Asda has revealed disappointing results for the first quarter, with profits below expectations.

In a recorded statement, Jay Fitzsimmons, Wal-Mart treasurer, said: “Operating profit in the quarter was below plan.”

It said the retailer had been hit by a slow down in high street spending and like-for-like sales had only increased by a low single digit percentage.

Total sales in the quarter had risen by a bit more, but were still at the "low end of the mid-single digit range," according to the company.

The news comes off the back of latest TNS data, which showed Asda to be losing market share, while Tesco and Sainsbury’s both increased.

Tesco moved from 29.5 per cent to 29.8 per cent, and Sainsbury’s jumped from 15.4 per cent to 15.8 per cent, however, Asda saw a fall from 16.9 per cent to 16.5 per cent.

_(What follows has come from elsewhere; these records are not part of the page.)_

Relaxed structures from a DFT study of interstitial H in amorphous In-Ga oxide (In:Ga = 3:1)

They can include metastable forms and reference structures, such as a clean host or a free molecule. Learned potentials proposed many of the starting structures, and made any amorphous part.

A periodic cell (Ga18HIn54O108, charge +1), relaxed in r2SCAN:
181
Lattice="13.3577 0 0 0 13.3577 0 0 0 13.3577" pbc="T T T"
O 2.199 13.295 0.009
O 8.769 2.337 0.123
In 8.359 6.731 0.109
In 1.017 8.694 0.077
Ga 11.655 10.347 0.063
O 0.138 10.562 0.178
In 13.276 4.655 0.272
O 11.662 8.547 0.499
O 8.277 8.728 0.548
O 11.598 5.926 0.559
O 2.811 10.096 0.691
O 6.467 5.947 0.753
Ga 11.525 13.235 0.912
O 11.746 3.114 0.951
O 10.66 11.573 0.964
O 3.551 2.435 1.053
In 10.115 4.42 1.112
Ga 4.353 9.178 1.275
In 1.35 1.608 1.378
In 1.409 11.811 1.364
O 13.25 13.345 1.404
In 6.53 11.901 1.532
O 6.501 3.027 1.584
O 1.377 4.505 1.714
O 4.877 13.103 1.7
O 1.198 7.648 1.795
In 2.701 6.113 1.875
O 9.379 6.247 2.041
In 8.209 1.919 2.069
O 10.428 0.609 2.232
O 4.205 7.59 2.163
O 5.494 10.229 2.188
Ga 4.816 3.064 2.29
In 11.421 7.191 2.264
Ga 8.368 9.039 2.3
O 7.753 13.347 2.477
O 4.353 4.797 2.787
In 5.872 6.378 2.824
O 8.024 10.765 2.76
O 2.226 0.263 2.862
In 11.442 2.296 2.946
O 9.486 3.365 2.882
In 9.692 12.069 2.893
O 0.161 2.293 3.152
O 0.881 10.769 3.19
O 9.865 8.502 3.26
O 12.088 5.389 3.407
O 7.132 8.094 3.393
In 1.125 8.684 3.51
In 4.188 0.169 3.619
In 0.583 4.323 3.668
O 11.177 10.963 3.788
O 4.909 2.118 3.903
O 1.894 6.016 4.008
O 12.511 8.091 3.953
In 6.28 10.176 4.135
O 7.399 5.298 4.231
In 8.786 6.839 4.176
Ga 7.322 0.083 4.337
Ga 12.889 11.385 4.294
O 5.825 12.395 4.408
In 1.261 1.006 4.604
O 7.535 1.919 4.553
O 12.864 13.165 4.555
O 2.107 3.157 4.793
In 3.444 4.868 4.784
O 4.338 9.939 4.821
O 8.864 12.607 4.802
O 10.797 2.272 4.938
O 4.858 6.575 4.898
In 10.945 9.259 4.996
In 9.012 3.455 5.07
In 12.389 6.362 5.278
O 1.956 8.712 5.31
Ga 6.016 2.61 5.5
O 3.058 13.29 5.532
O 10.467 7.204 5.577
In 3.882 8.132 5.824
O 7.529 10.182 5.808
O 12.715 10.339 5.89
In 11.694 0.751 5.988
O 4.898 4.011 5.988
O 13.108 4.522 5.969
In 3.704 11.326 6.125
In 6.367 5.657 6.162
Ga 8.917 11.536 6.279

Relaxed structures: EuNi5

In EuNi5, every Ni atom was replaced by Fe, Pd or Pt. Each began in the structure of EuNi5, and the atoms and the lattice relaxed within its symmetry.

EuNi5 (P6/mmm), spin-polarized, relaxed in PBEsol (VASP):
{"group": "P6/mmm", "cell": {"a": 4.874, "c": 3.889}, "sites": [["Eu", "1a", 0, 0, 0], ["Ni", "2c", "1/3", "2/3", 0], ["Ni", "3g", 0, 0.5, 0.5]]}

EuPd5 (P6/mmm), held on the lattice of EuNi5, spin-polarized, relaxed in PBEsol (VASP):
{"group": "P6/mmm", "cell": {"a": 4.874, "c": 3.889}, "sites": [["Eu", "1a", 0, 0, 0], ["Pd", "2c", "1/3", "2/3", 0], ["Pd", "3g", 0, 0.5, 0.5]]}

Meanwhile, parent company Wal-Mart is finding competition tough and has warned it will struggle to meet its own profit targets in spring.

It said high energy prices were holding back consumer spending.

In the meantime, the retailer is now considering plans to enter the $180 billion Indian retail market.

“If I have an opportunity to bring stores into the market, we will get better knowledge and close cooperation with our suppliers ... and can even accelerate the growth of our exports," said John Menzer, chief executive of Wal-Mart International after a meeting with Prime Minister Manmohan Singh, the BBC reported.

The news comes soon after the Indian government announced plans to liberalise its domestic retail market which currently requires foreign investors to enter via franchise operations.

Several other Western retailers are also queuing up to enter the market if and when it is opened up.